When Gorilla Grodd’s time travelling experiment sends Batman, his allies—Nightwing, Red Robin, Robin, Alfred, Red Hood, and Catwoman—and his greatest foes—Joker, Harley Quinn, Two-Face, Penguin, and Deathstroke—back in time to feudal Japan, Batman must learn the ways of the ninja in order to return everyone back to Gotham. As the movie opens, the CG animation is striking. The movements look fluid and the action is more captivating than anything DC animation has put out in some time.

This quality in the visuals is almost constant throughout and the eyes never get bored watching the movie. The one strike against this is a baffling change in style about midway through the film that seemingly serves no storytelling purpose, but this alone does not sink this movie.

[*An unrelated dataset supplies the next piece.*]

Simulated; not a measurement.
{"formula": "Hf2Ag", "space_group": "I4/mmm", "property": "surface energy and work function", "of": {"face": "(1 0 3)", "termination": "Hf2Ag, with Hf2Ag at 2.50 Å beneath it as cut"}, "method": {"name": "r²SCAN on a slab", "program": "dft", "known_error": "In our r²SCAN tests, work functions were 0.2 eV too low on average and up to 0.7 (37 faces of 16 crystals), and five elements' mean surface energies within 21% of measurement; compounds' are untested."}, "notes": ["The surface stress is rough: in our test on one face of a metal, it went from 0.8 to 1.9 N/m with the mesh and the thickness.", "The slab is bare and stoichiometric. A learned potential (PET-OMat) chose its cut and starting positions, from which r²SCAN relaxed it. A reconstruction may have been missed, and no other thickness was tried.", "The values leave out spin–orbit coupling."], "values": {"surface_energy_J_per_m2": 1.85, "work_function_eV": 4.13, "tensile_surface_stress_averaged_over_directions_N_per_m": 2.0, "outer_atoms_move_out_from_slab_middle_A": {"Hf": -0.04, "Ag": -0.06}}, "structure": {"cell": {"a": 3.206, "c": 11.943}, "sites": [["Hf", "4e", 0, 0, 0.3353], ["Ag", "2a", 0, 0, 0]], "relaxed_in": "r²SCAN", "starting_structure": "a calculated one from the Materials Project", "slab": {"atoms": 18, "thickness_A": 15.0, "surface_cell": {"a": 3.21, "b": 7.83, "gamma": 101.8}}}, "ground_state": {"method": "r²SCAN", "program": "dft", "energy_above_hull_meV_per_atom": 0, "magnetic_order": "none"}, "notes_on_the_results": {"notes": ["The cut breaks 16.3 Hf–Ag (3.00 Å), 16.3 Hf–Hf (3.05 to 3.21 Å) and 4.1 Ag–Ag (3.21 Å) bonds per nm², for the two new faces together."]}, "run_times": {"this_property": ["The learned potential PET-OMat, first guess at the structure, which DFT may not use (3 atoms): 11 s on 4 vCPUs (AMD EPYC).", "The learned potential PET-OMat, screening and relaxations of candidate slabs, 3 runs (at most 112 atoms): from 36 s (1 face) to 60 s (13 faces) on 16 vCPUs, summing to 2.5 min.", "r²SCAN relaxation in a fixed cell, 5 runs (cell with vacuum): from 16 s (9 atoms, 144 k-points, 4 steps) to 83 s (30 atoms, 36 k-points, 6 steps) on 16 vCPUs (AMD EPYC), summing to 4.2 min.", "r²SCAN single point, 5 runs: from 31 s (3 atoms, 3,179 k-points) to 63 s (6 atoms, 1,785 k-points) on 4 vCPUs (AMD EPYC), summing to 4.0 min.", "r²SCAN single point, 5 runs: from 33 s (6 atoms, 1,683 k-points) to 93 s (15 atoms, 153 k-points, cell with vacuum) on 16 vCPUs (AMD EPYC), summing to 4.9 min.", "Together these used 3.3 vCPU-hours.", "These runs were for 5 cuts of its faces together."]}}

What keeps this movie from being great in my eyes is its over reliance on its own medium. The film sets itself up in ”our Gotham”, and then transports the familiar back in time to feudal Japan, but the rules of feudal Japan are not the rules of “our Gotham”—it exists very much by the rules of anime.

And this would be fine, if the movie set itself up as an anime first, set in an anime world. By trying to its cake and eat it, too, the film loses its punch. If fighting mechanical castles were necessary to the overall arc of the film, perhaps it would have been better to simply establish that the world that this Batman lives in is that kind of world, and not bother with the whole time travel ruse (It’s hard not to feel like Randall from Clerks, here. “I don’t appreciate your ruse, ma’am. Your cunning attempt to trick me).

What saves this movie for me is the characterization of Batman, which never feels false to the character, and the aesthetic. It is also incredibly refreshing to see a DC animated movie that doesn’t feel reliant on sophomoric sexual overtones that have become tiresome in recent entries. The characterization of the other characters, however—save, perhaps, Selina Kyle—is all over the map and not really as true as I would prefer.

Overall, I am lukewarm on Batman Ninja. This very well may be a great movie that simply wasn’t made for me. What I can say is that the film is absolutely gorgeous, and the marketing on just how good this film looks was not overstated. If you are a Batman fan or an anime fan, I would say that Batman Ninja is worth checking out. But if you are not as into anime as you are into Batman, then this may not be for you, either.